* [Reading passage]:
----------------

How would a future ‘imagined’ project like this go about answering these ques-

tions? To start with, we would want the project to chart the broad infrastructural factors shaping public access to justice in criminal trials across the eighteenth, nineteenth and twentieth centuries. Using historical and legal research methods, we would track the introduction (as well as reform and withdrawal) of rights, resources and services upon which victims could draw prior to, during and after a prosecution. We would also want to track shifts in, for example, the statutory rights of victims to defend themselves, to hire (subsidised) legal representation, to bring charges, to make witness statements and to conduct cross-examination. Relevant resources and services here include: the rise of prosecution associations and prosecution lawyers


(1730s); the police (1830s); the creation of a new public prosecution mechanism (1870s); the Poor Man’s Lawyers movement (1880s); the expansion of private insur- ance schemes (1890s); the removal of victims from court processes (1920s); legal aid (1940s); criminal injuries compensation schemes (1960s); victim support groups (1970s); Crown Prosecution Service and victim surveys (1980s); and victim personal impact statements (2010s).

The project would therefore need to analyse the socio-economic profiles of, resources available to and outcomes for victims of a wide range of crimes prosecuted over the last three centuries in one of the nation’s most important courts. The project would assemble a new evidence base to establish who they were, what relationship (if any) they had with offender(s), how they came to be complainants, prosecutors or witnesses, how they made use (if at all) of available resources, how they were viewed by others, and, crucially, in what ways their cases were ‘resolved’ and their citizen- ship rights asserted. In this way, this future project would provide a new and much-needed historical angle on established debates around repeat victimization and the ‘victim–offender overlap’.

This is quite a project we have dreamt up. What kind of research design and meth- odology would be required to achieve its aims?

First, we could take all of the existing digitized records of 202, 791 Old Bailey trials from 1674 to 1913 (using the existing resource, Old Bailey Online). Because, so far, only certain data has been ‘tagged up’, we would ‘tag’ all available data appearing in these records about individual victims and thereby establish a large data set containing, for each victim, their age, gender, ethnicity (where possible), place of residence, occupation, place of work, the nature of the alleged crime(s) against them, relationship (if any) to the accused, the nature of the prosecution process and the outcome of that process. Through multivariate quantitative analysis, we would be able to reveal broad patterns of primary, secondary and repeat victimization from the eighteenth to the twentieth centuries. Although necessarily constrained by archival selection and survival (like all historical research), this kind of analysis would allow us to explore historical parallels (or divergences) with the findings of key contempo- rary studies.

----------------

* [Instructions]:
1. Check these statements against the text on the imagined project about victims and criminal trials. Answer yes or no for each, according to whether the text agrees, and quote its deciding words exactly. (a) Legal aid is dated to the 1940s. (b) All data in the Old Bailey trial records has been tagged so far. (c) The quantitative analysis would be free of limits set by which archives were selected and survived.
2. According to the text on the imagined project about victims and criminal trials, which existing resource would be used for the digitized trial records?

* [Recorded information]:
----------------

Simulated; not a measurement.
{"formula": "Sb", "space_group": "R-3m", "property": "surface energy and work function", "of": {"face": "(0 1 -1 2)", "termination": "Sb, with Sb at 0.21 Å beneath it as cut"}, "method": {"name": "r²SCAN+rVV10 on a slab", "program": "dft", "known_error": "In our r²SCAN tests, work functions were 0.2 eV too low on average and up to 0.7 (37 faces of 16 crystals), and five elements' mean surface energies within 21% of measurement; compounds' are untested."}, "notes": ["The surface stress is rough: in our test on one face of a metal, it went from 0.8 to 1.9 N/m with the mesh and the thickness.", "Layers, chains or molecules can stay where the learned potential left them, with forces under the limit, so the outer atoms' moves are unsure.", "The cut breaks 5.1 Sb–Sb (2.92 Å) bonds per nm², besides 5.1 Sb–Sb (3.38 Å) contacts, for the two new faces together.", "The slab is bare and stoichiometric. A learned potential (PET-OMat) chose its cut and starting positions, from which r²SCAN+rVV10 relaxed it. A reconstruction may have been missed, and no other thickness was tried.", "The values leave out spin–orbit coupling."], "structure": {"cell": {"a": 4.328, "c": 11.342}, "sites": [["Sb", "6c", 0, 0, 0.2333]], "relaxed_in": "r²SCAN+rVV10", "starting_structure": "a measured one from the Crystallography Open Database", "slab": {"atoms": 10, "thickness_A": 15.6, "surface_cell": {"a": 4.33, "b": 4.53, "gamma": 90.0}}}, "values": {"surface_energy_J_per_m2": 0.44, "work_function_eV": 4.26, "tensile_surface_stress_averaged_over_directions_N_per_m": -0.5, "outer_atoms_move_out_from_slab_middle_A": {"Sb": -0.28}}, "measured": ["The measured work function is 4.6 eV, from the energies of photoelectrons, on a crystalline evaporated film (Apker et al., Physical Review, 1949).", "A measured value depends on the face, and on how clean and flat the surface was.", "Measured on Sb (R-3m): work function 4.56 eV (approximate, photoelectric threshold)."], "ground_state": {"method": "r²SCAN+rVV10", "program": "dft", "energy_above_hull_meV_per_atom": 0, "magnetic_order": "none"}, "run_times": {"this_property": ["The learned potential PET-OMat, screening and relaxations of candidate slabs, 3 runs (at most 112 atoms): from 21 s (1 face) to 71 s (12 faces) on 16 vCPUs (AMD EPYC), summing to 2.0 min.", "r²SCAN+rVV10 relaxation in a fixed cell, 3 runs (cell with vacuum): from 21 s (8 atoms, 81 k-points, 4 steps) to 55 s (8 atoms, 81 k-points, 5 steps) on 16 vCPUs (AMD EPYC), summing to 2.0 min.", "r²SCAN+rVV10 single point, 4 runs: from 30 s (2 atoms, 3,211 k-points) to 52 s (2 atoms, 3,276 k-points) on 4 vCPUs, summing to 2.6 min.", "r²SCAN+rVV10 single point, 2 runs (cell with vacuum): 24 s (8 atoms, 169 k-points) and 26 s (10 atoms, 156 k-points) on 16 vCPUs (Intel Xeon).", "Together these used 88 vCPU-minutes.", "These runs were for 3 cuts of its faces together."]}}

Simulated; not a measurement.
{"formula": "CsC2O2", "space_group": "C2/m", "property": "elastic stiffness", "method": {"name": "r²SCAN, from the stresses under strains of about 1% with the atoms relaxed, at 0 K", "program": "dft", "known_error": "In our tests of r²SCAN on semiconductors and insulators without moments, the bulk modulus was typically 6% from the measured one (167 crystals), and the shear modulus 4%, mostly too high (57)."}, "notes": ["The constants are the independent ones, in Voigt's notation, with x along a and y in the plane of a and b.", "The first three moduli are a polycrystal's, as Hill's means of Reuss's and Voigt's bounds, and they give the sound speeds and the Debye temperature. The hydrostatic bulk modulus is a single crystal's, in the limit of zero pressure. The minimum conductivity is Cahill's estimate of what vibrations alone would carry in the same solid fully disordered, at high temperature, and isn't the crystal's.", "An elastically stable crystal can still have unstable vibrations.", "The remaining notes are on the crystal's structure and ground state.", "The gap in r²SCAN is typically 20 to 30% too narrow, by our tests."], "caution": "Some of these results are doubtful; see the notes after them.", "structure": {"cell": {"a": 11.116, "b": 7.018, "c": 4.836, "beta": 92.25}, "sites": [["Cs", "4i", 0.154, 0, 0.2977], ["C", "8j", 0.0476, 0.3948, 0.8975], ["O", "8j", 0.1045, 0.2672, 0.7779]], "relaxed_in": "r²SCAN", "starting_structure": "a calculated one from the Materials Project"}, "values": {"bulk_modulus_GPa": 18.7, "shear_modulus_GPa": 6.7, "young_modulus_GPa": 17.9, "poisson_ratio": 0.34, "elastically_stable": true, "elastic_constants_GPa": {"C11": 28.9, "C12": 11.5, "C13": 15.4, "C22": 46.9, "C23": 22.5, "C33": 26.1, "C44": 8.1, "C55": 6.1, "C66": 6.8, "C15": -7.5, "C25": -2.6, "C35": -4.8, "C46": -2.6}, "density_g_per_cm3": 3.33, "hydrostatic_bulk_modulus_GPa": 15.1, "bulk_modulus_bounds_GPa": [15.1, 22.3], "shear_modulus_bounds_GPa": [5.6, 7.7], "universal_anisotropy_index": 2.3, "bulk_over_shear_modulus": 2.81, "young_moduli_along_x_y_z_GPa": [15.6, 27.0, 11.3], "linear_compressibilities_along_x_y_z_per_TPa": [36.8, 3.64, 25.8], "longitudinal_sound_speed_km_per_s": 2.88, "transverse_sound_speed_km_per_s": 1.41, "mean_sound_speed_km_per_s": 1.59, "debye_temperature_K": 178, "minimum_lattice_thermal_conductivity_W_per_m_K": 0.45}, "ground_state": {"method": "r²SCAN", "program": "dft", "energy_above_hull_meV_per_atom": 239, "magnetic_order": "none"}, "notes_on_the_results": {"notes": ["The crystal is so anisotropic that its polycrystal's moduli are only a rough guide."]}, "run_times": {"this_property": ["r²SCAN relaxation in a fixed cell for the elastic constants, 9 runs (10 atoms, 96 k-points): from 6 s (1 step) to 14 s (6 steps) on 16 vCPUs (AMD EPYC), summing to 87 s."]}}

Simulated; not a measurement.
{"formula": "MgPd14Al", "space_group": "P4/mmm", "property": "optical response and colour of a metal", "method": {"name": "r²SCAN", "program": "dft", "known_error": "In our tests on 21 metals, its reflectance near 633 nm missed the measured one by 4 percentage points in the median, but by 19 to 28 in copper, TiN and AuAl₂, and in an earlier test by 38 in VN."}, "notes": ["The spectrum is that of independent particles, without local fields or spin–orbit coupling. The free electrons' damping isn't calculated, but taken as 0.1 eV. The transitions between bands are smeared by 0.1 eV, and their lifetimes, which would smooth peaks and dips, are left out.", "A reflectance is a flat surface's at normal incidence, and the colour is that of its mirror reflection in daylight. They and ε are means over polarisations. The film is free-standing and has that mean ε, and the sunlight is AM1.5G. The sphere is far smaller than the wavelength, and a value for a range is a mean over photon energy.", "The lowest plasmon is taken as the first energy at which ε₁ rises through zero with an ε₂ under 2, or under 5 if that zero is sharp."], "values": {"unscreened_plasma_energy_of_free_electrons_eV": 4.81, "least_unscreened_plasma_energy_over_polarisations_eV": 4.31, "polarisation_of_plasmon_and_onset": "across c", "lowest_plasmon_eV": null, "interband_onset_eV": null, "reflectance_percent": {"450 nm": 61, "550 nm": 66, "633 nm": 69, "650 nm": 69}, "permittivity_at_633_nm": {"ε1": -13, "ε2": 19}, "interband_ε2": {"0.5 eV": 90, "0.75 eV": 67, "1 eV": 51, "1.25 eV": 34, "1.5 eV": 27, "2 eV": 18, "3 eV": 10, "5 eV": 5.3}, "plasmonic_quality_−ε1/ε2_at_633_nm": 0.69, "colour_CIELAB": {"L*": 85, "a*": 1, "b*": 4, "C*": 4}, "sunlight_absorbed_by_an_opaque_piece_percent": 29, "daylight_through_a_10_nm_film_percent": 24, "width_of_hyperbolic_range_eV": 0.0, "absorption_of_a_small_sphere_in_water_um2_per_um3": {"400 to 700 nm": 17, "700 to 1350 nm": 3.5}, "mean_interband_ε2_from_800_to_2500_nm": 51}, "structure": {"cell": {"a": 5.529, "c": 7.772}, "sites": [["Mg", "1a", 0, 0, 0], ["Pd", "1b", 0, 0, 0.5], ["Pd", "1d", 0.5, 0.5, 0.5], ["Pd", "2e", 0, 0.5, 0.5], ["Pd", "2f", 0, 0.5, 0], ["Pd", "8r", 0.2523, 0.2523, 0.2448], ["Al", "1c", 0.5, 0.5, 0]], "relaxed_in": "r²SCAN", "starting_structure": "a calculated one from the Alexandria database"}, "ground_state": {"method": "r²SCAN", "program": "dft", "energy_above_hull_meV_per_atom": 16, "magnetic_order": "none"}, "notes_on_the_results": {"notes": ["The free electrons' plasma energy is 4.81 eV (5.0 across c and 4.3 along c). The plasmon is given for light polarised across c, where the crystal conducts best. That polarisation's ε₁ first rises through zero at 7.13 eV, but with an ε₂ of 2.4 that is too damped to count as a plasmon. With such a loss a zero counts only if its width is under a fifth of its energy, and this one's width is 4.50 eV. That polarisation has no plasmon up to 24 eV.", "For light polarised across c, the ε₂ of the transitions between bands is already over 1 at 0.3 eV, the lowest energy that is looked at, so no onset is given.", "The absorption of a small sphere of it in water has no strong, clear peak between 0.5 and 5 eV, but rises to 94 μm² per μm³ by 5 eV. The sphere's plasmon needs ε₁ near −3.5 and a small ε₂.", "From 7.13 eV to 7.29 eV, ε₁ is negative for one polarisation and positive for another. But to count as hyperbolic it has to be larger in size than ε₂ in both, and no such range is 0.05 eV wide. Within that stretch it comes nearest at 7.23 eV, where ε is 0.09 + 2.4i across c and −0.10 + 2.2i along c."]}, "run_times": {"this_property": ["r²SCAN single point with independent-particle optics (16 atoms, 256 k-points, 278 bands, k·p interpolation between the k-points): 2.6 min on 4 vCPUs (AMD EPYC)."]}}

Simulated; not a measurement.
{"formula": "Ca3Pd2Ga3Ge", "space_group": "P-62m", "property": "Bader charges", "method": {"name": "r²SCAN, with Bader's analysis of the density", "program": "our DFT code", "known_error": "In our tests on over 100 crystals, our DFT code's and VASP's mean charges of an element differed by 0.01 e in the median, and by about 0.3 e at most, in perchlorates, where our DFT code's match a calculation with all the electrons."}, "notes": ["A Bader charge is not an oxidation state: in a salt it's usually smaller, and in an alloy it also counts how the atoms share the space.", "Our own script averages the atoms' charges, and gives any maximum of the density on a bond between two like atoms of a non-metal or metalloid to those atoms.", "Electrons between the atoms, as in an electride, count as an atom's unless the density has a maximum there."], "structure": {"cell": {"a": 7.333, "c": 3.946}, "sites": [["Ca", "3f", 0.4059, 0, 0], ["Pd", "2d", "1/3", "2/3", 0.5], ["Ga", "3g", 0.7382, 0, 0.5], ["Ge", "1a", 0, 0, 0]], "relaxed_in": "r²SCAN", "starting_structure": "a calculated one from the Open Quantum Materials Database"}, "values": {"mean_charges_e": {"Ca": 1.35, "Pd": -1.25, "Ga": -0.2, "Ge": -0.96}, "mean_basin_volumes_Å3": {"Ca": 13.4, "Pd": 27.4, "Ga": 21.5, "Ge": 24.2}}, "ground_state": {"method": "r²SCAN", "program": "our DFT code", "energy_above_hull_meV_per_atom": 117, "magnetic_order": "none"}, "run_times": {"this_property": ["Our DFT code, r²SCAN single point with Bader charges (9 atoms, 637 k-points): 30 s on 4 vCPUs (AMD EPYC)."]}}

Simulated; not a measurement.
{"formula": "Zr6CoIn2", "space_group": "P-62m", "property": "pair of antisites", "of": {"defect": "In and Zr on each other's sites", "charge": 0}, "method": {"name": "r²SCAN supercell, relaxed in a fixed cell", "program": "dft", "known_error": "It wasn't checked against measurement; in our tests larger cells changed it by up to 0.52 eV, and may change it by more where the two atoms aren't neighbours or leave their sites."}, "notes": ["Two nearby atoms of unlike elements, from among Co, In and Zr, were exchanged in a ferromagnetic supercell of 54 atoms that repeats every 10.6 Å, and all atoms were relaxed in the fixed cell.", "An element's sites are numbered in the order in which the structure lists them.", "The remaining notes are on the crystal's structure and ground state.", "r²SCAN puts the magnetic metals Cr, Fe and Co too low in energy beside many of their compounds, so one that has been made can seem unstable, most of all where that element is among its competing phases."], "caution": "The crystal's structure or ground state is in some doubt; see the notes after the results.", "values": {"energy_to_exchange_two_nearby_atoms_eV": 0.83}, "structure": {"cell": {"a": 8.125, "c": 3.394}, "sites": [["Zr", "3f", 0.3899, 0, 0], ["Zr", "3g", 0.7607, 0, 0.5], ["Co", "1a", 0, 0, 0], ["In", "2d", "1/3", "2/3", 0.5]], "relaxed_in": "r²SCAN", "starting_structure": "a calculated one from the Materials Cloud three-dimensional crystals database, as copied in the data set Massive Atomic Diversity"}, "ground_state": {"method": "r²SCAN", "program": "dft", "energy_above_hull_meV_per_atom": 23, "magnetic_order": "ferromagnetic", "kind_of_order_is_decided_in_this_method": false}, "notes_on_the_results": {"notes": ["The cheapest pair is In–Zr2 (3.16 Å), whose exchange takes 0.83 eV.", "The mean distance to the atoms that were nearest to each site goes from 3.07 to 3.07 Å with Zr on In's site (8 Zr and 1 In, which end at 3.01 to 3.17 Å) and from 2.58 to 2.76 Å with In on Zr2's site (2 Co).", "It changes the crystal's net moment by −4.98 μB.", "A learned potential (PET-OMat) gave DFT its first guesses, and found no other low minimum by pushing the atoms around this pair, leaving aside any in which it goes back. Also relaxed: In–Zr1 (3.03 Å), 0.15 eV higher; Co–Zr2 (2.58 Å), 1.64 eV higher; Co–Zr2 (5.45 Å), 2.37 eV higher. Part of that comparison is only on the relaxation's coarser k-points. Further pairs were relaxed only with that potential, which puts Co–In (4.99 Å) and Co–Zr1 (3.17 Å) higher, though it can misrank them.", "The remaining notes are on the crystal's structure and ground state.", "The magnetic order is undecided, since a rougher run with opposed spins, which are slight within the atomic spheres, ended near or below parallel spins and wasn't followed up. DFT often gives a metal weak moments that the real one lacks, so this one's may not be real."]}, "run_times": {"this_property": ["The learned potential PET-OMat, relaxations of a supercell with an antisite pair, 2 runs (54 atoms): 40 s (5 defect positions) and 43 s (1 defect position) on 16 vCPUs (AMD EPYC).", "r²SCAN relaxation in a fixed cell (54 atoms, 3×3×3 k-mesh, spin-polarised, 6 steps): 19 s on one H100 GPU.", "r²SCAN relaxation in a fixed cell, 5 runs (54 atoms, 3×3×3 k-mesh, spin-polarised): from 3.0 min (5 steps) to 23 min (12 steps) on 16 vCPUs (AMD EPYC), summing to 45 min.", "r²SCAN single point, 9 runs (54 atoms, 3×3×3 k-mesh, spin-polarised): 4.9 to 8.0 min each on 16 vCPUs, summing to 56 min.", "r²SCAN single point, 5 runs (spin-polarised): from 21 s (9 atoms, 162 k-points) to 77 min (54 atoms, 3×3×3 k-mesh) on 4 vCPUs, summing to 1.7 h.", "r²SCAN single point, 2 runs (54 atoms, 112 k-points, spin-polarised): 25 to 29 s each on one H100 GPU.", "Together these used 34 vCPU-hours and 73 s of an H100.", "Its runs, timed or not, include those on the perfect crystal."]}}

----------------

* [Responses to the tasks]:
1.
(a) Yes: "legal aid (1940s)"
(b) No: "so far, only certain data has been ‘tagged up’"
(c) No: "necessarily constrained by archival selection and survival"

2. Old Bailey Online